The English were different. They did not care if the play took a day or a number of years. As can be seen from the illustration their sets were much simpler. But the plays they produced at their best captured better than most the human psyche and its complications. Everyone says Shakespeare did it best, but Christopher Marlowe and Ben Jonson didn’t do too badly either. The point is that it is not the set design, it is not that the characters are like you and me, it is that for the moments the characters spend on stage a kind of life is being lived. We may not know what it feels like to be a fish in love or a lion with ambition beyond his station. But we have experienced love, jealousy, and ambition. Do we come away learning how to better deal with these shortcomings of the human character as a result of watching the play?

In Mr. Bliss’ play it is the fish tank’s filtration system that does the fish in, something that is not likely to worry most of us. But it is not the cause of the fish’s demise; it is the personal interactions that produce this cause that is the heart of the drama, and the comedy. These are struggles that are human, and perhaps the play offers insight. Or perhaps, the true nature of the play and of theater in general is to offer commiseration, a chance to say “and I thought I had it bad.”

From Slings and Arrows

Canadian Broadcasting Corporation

As the director says “the whole thing falls apart if one of the actors is not good at pretending.” This is the heart of good theater. For a play to work well the cast must work as an ensemble. Each actor must be able to pretend well or the production falls apart no matter how good the rest of the cast may be. In order for the audience to enter this magic world a group of people must learn to work together and to play together well. If the work looks like work and not play the play does not work. If the pretending is not built upon something real it amounts to pretense and no one believes it. And it takes work to rise above pretense. There is, I think, a truth here for all of us. A key to living well is discovering how to put the play back into the work that we do, while maintaining the quality of the work that we do.

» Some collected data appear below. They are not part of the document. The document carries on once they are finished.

Computed values

CaAl2Si2-type BaMg₂As₂ was studied in r²SCAN, without spin-orbit coupling, averaged at 300 K, over all directions, where its average hole effective mass equals 0.62 mₑ. Within r²SCAN+rVV10, without spin-orbit coupling, averaged at 300 K, over all directions, ordered AlSb₀.₅As₀.₅ (I4̄2d, no. 122) is found to have an average hole effective mass of 0.49 mₑ. Within r²SCAN, averaged at 300 K, over all directions, tetragonal silicon(IV) sulfide (I4̄2d, no. 122) is found to have an average hole effective mass of 1.39 mₑ. double perovskite strontium nickel molybdate (I4/m, no. 87) was studied in r²SCAN+U+rVV10, without spin-orbit coupling, averaged at 300 K, over all directions, where its average hole effective mass equals 2.78 mₑ. Within r²SCAN, without spin-orbit coupling, averaged at 300 K, over all directions, Al₄GeC₄ (P6₃mc, no. 186) is found to have an average hole effective mass of 2.04 mₑ. strontium zincate (Pnma, no. 62) was studied in r²SCAN, averaged at 300 K, over all directions, where its average hole effective mass equals 2.22 mₑ. Within r²SCAN+rVV10, averaged at 300 K, ordered Cd₀.₈Zn₀.₂Te (R3m, no. 160) is found to have an average hole effective mass of 0.64 mₑ. Sc₂In₄O₉ (P3̄c1, no. 165) was studied in r²SCAN, without spin-orbit coupling, averaged at 300 K, over all directions, where its average hole effective mass equals 2.06 mₑ. Ba5Sb2O2 (P4/mmm) was studied in r²SCAN, averaged at 300 K, over all directions, where its average hole effective mass equals 0.36 mₑ. Within r²SCAN, averaged at 300 K, over all directions, lithium metagermanate (Cmc2₁, no. 36) is found to have an average hole effective mass of 3.83 mₑ. Within r²SCAN, averaged at 300 K, over all directions, Cu₂InAlSe₂S₂ (P1, no. 1) is found to have an average hole effective mass of 0.97 mₑ. NaGaTe₂ (I4/mcm, no. 140) was studied in r²SCAN+rVV10, averaged at 300 K, where its average hole effective mass equals 0.53 mₑ. La₃ScO₆ (R3̄, no. 148) was studied in r²SCAN+rVV10, averaged at 300 K, where its average hole effective mass equals 5.56 mₑ. MgTeO₄ (P2₁/c, no. 14) was studied in r²SCAN, averaged at 300 K, over all directions, where its average hole effective mass equals 1.97 mₑ. Zn3Ta2O8 (C2/c) was studied in r²SCAN+rVV10, averaged at 300 K, where its average hole effective mass equals 4.90 mₑ. Within r²SCAN+rVV10, without spin-orbit coupling, averaged at 300 K, over all directions, KNd2CuS4 (Cmcm) is found to have an average hole effective mass of 1.18 mₑ. Within r²SCAN+rVV10, averaged at 300 K, double perovskite La₂MgSnO₆ is found to have an average hole effective mass of 1.83 mₑ. CsSmO₂ (P6₃/mmc, no. 194) was studied in r²SCAN, averaged at 300 K, over all directions, where its average hole effective mass equals 2.60 mₑ. TbCuTe₂ (P3m1, no. 156) was studied in r²SCAN, averaged at 300 K, over all directions, where its average hole effective mass equals 0.44 mₑ. Ga₂Si₂O₇ (C2/c, no. 15) was studied in r²SCAN+rVV10, averaged at 300 K, where its average hole effective mass equals 6.04 mₑ. Within r²SCAN+rVV10, without spin-orbit coupling, averaged at 300 K, over all directions, Tl₂Ge₂Se₅ (C2/c, no. 15) is found to have an average hole effective mass of 1.33 mₑ. Within r²SCAN+rVV10, averaged at 300 K, magnesium aluminum oxide spinel is found to have an average hole effective mass of 3.76 mₑ. CsK₂Sc(PO₄)₂ (P3̄m1, no. 164) was studied in r²SCAN+rVV10, averaged at 300 K, where its average hole effective mass equals 3.83 mₑ. Tl₃VSe₄ (I4̄3m, no. 217) was studied in r²SCAN, averaged at 300 K, over all directions, where its average hole effective mass equals 1.58 mₑ.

Simulation summary

Calculations on ordered InTe$_{0.5}$S$_{0.5}$ (Pmn2$_1$) with PET-MAD-S 1.6 (machine-learned potential) (remark: doubtful: it relaxed to a cell whose proportions differ from the given one's by over 8%) yield a minimum optical phonon frequency ω$_{min}$ at the Γ point (imaginary modes negative) of 32.92 cm^-1.
Calculations on Na$_2$CN$_2$ (100) (C2/m) (7.1 Å thick) with r2SCAN yield an E$_{vac}$ − E$_{VBM}$ of 4.1 eV.
With GFN1-xTB (tight binding), we obtain for In$_3$Ga$_4$PAs$_6$ (Cm) a bulk modulus B of 62 GPa.
With MACE-MPA-0 (machine-learned potential), we obtain for ThCr2Si2-type SrCo$_2$Si$_2$ a V/N of 17 Å^3/atom.
With HSE06, we obtain for As at the P position (As$_\text{P}$) in Ba$_2$ScP$_2$ (C2/c) (1 out of 12) a substitution energy E$_{sub}$ of -0.1 eV.
Calculations on SbAs$_3$N$_4$O$_4$ (P1) with r2SCAN yield a Debye temperature Θ$_D$ from the average sound velocity of 310.0 K.
Calculations on Fe substituting for Rh (next to 2 Cu, 6 Mg and 6 Rh) in Mg5Rh6Cu (C2/m) (1 in 12) with PBEsol yield a substitution energy E$_{sub}$ of 0.7 eV.
Calculations on Ba$_2$SrAl$_2$As$_4$ (010) (C2/m) (8.3 Å thick) with HSE06 yield a surface energy of 0.8 J m-2.
With LDA, we obtain for a neutral Ga antisite on the Y site (Ga$_\text{Y}$) in Y$_2$IrNi$_3$Ga$_4$ (P$\bar{4}$m2) (30-atom supercell) a N(E) within ~0.4 eV of E$_F$ of 0.530 states/eV per atom.
With r2SCAN+rVV10, we obtain for a neutral Cu antisite on the Mo site (Cu$_\text{Mo}$) (next to 9 Al and 3 Cu) in Mo$_2$CuAl$_9$ (P312) (36-atom supercell) a N(E) within ~0.4 eV of E$_F$ of 0.318 states/eV per atom.
With LDA, we obtain for Bi at the vanadium position (Bi$_\text{V}$) in a sheet of TiV$_2$Se$_6$ (1 out of 6) a vacuum work function of 5.4 eV.
Calculations on ZrBr$_2$ (10$\bar{1}$1) (R$\bar{3}$) (14.5 Å thick) with HSE06 yield a calculated smallest valence-to-conduction band gap at the same k-point of 0.722 eV.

For the Greeks this was there religion. Once a year everyone went to the theater to learn something about how they should live, to be reminded that the gods are involved in our daily lives and the rich and the powerful cannot escape the will of the gods. Oedipus may be king but at the end of the day he is as answerable for his misdeeds as the slave that sets his table. That is the point of the catharsis at the end of the play. Bad news for Oedipus, but when put into perspective good news for the rest of us.

I had a professor in college that believed plays, even the plays of Shakespeare, should not be read as literature, as we read a poem or a novel, that plays are not literature. The only way a play can be experienced properly is by watching it performed. A play creates a bit of magic and it goes against the creed of the magician to reveal the secret of the trick. A play is multi-sensory and audiovisual. Lee Strasberg, one of the founders of the Actors Studio, said nothing of importance gets said in a play except for maybe five minutes in the last act (or words to that effect). Yet when we read a script all we have is the words that are spoken.

The magic of theater, and a reason we study plays and watch plays, is discovering what is happening behind the words. What motivates Hamlet to say what he says? What is the real life that lives under the words? Most of what we say in conversation is a kind of playing for time, filling the space with words while we try to figure out what the moment is all about. In watching characters on stage, or reading their words in the script, we realize that we are not alone in our struggle to find meaning in the day to day activities that fill our lives. Plays confront important issues but at the end of the day most of us are not concerned with how the powerful misuse their power or whatever the important issue of the play is. What does concern us is preserving the scent of the rose in our day to day experience while enjoying the coffee. It is not what happens to Hamlet and his family but how they persevere.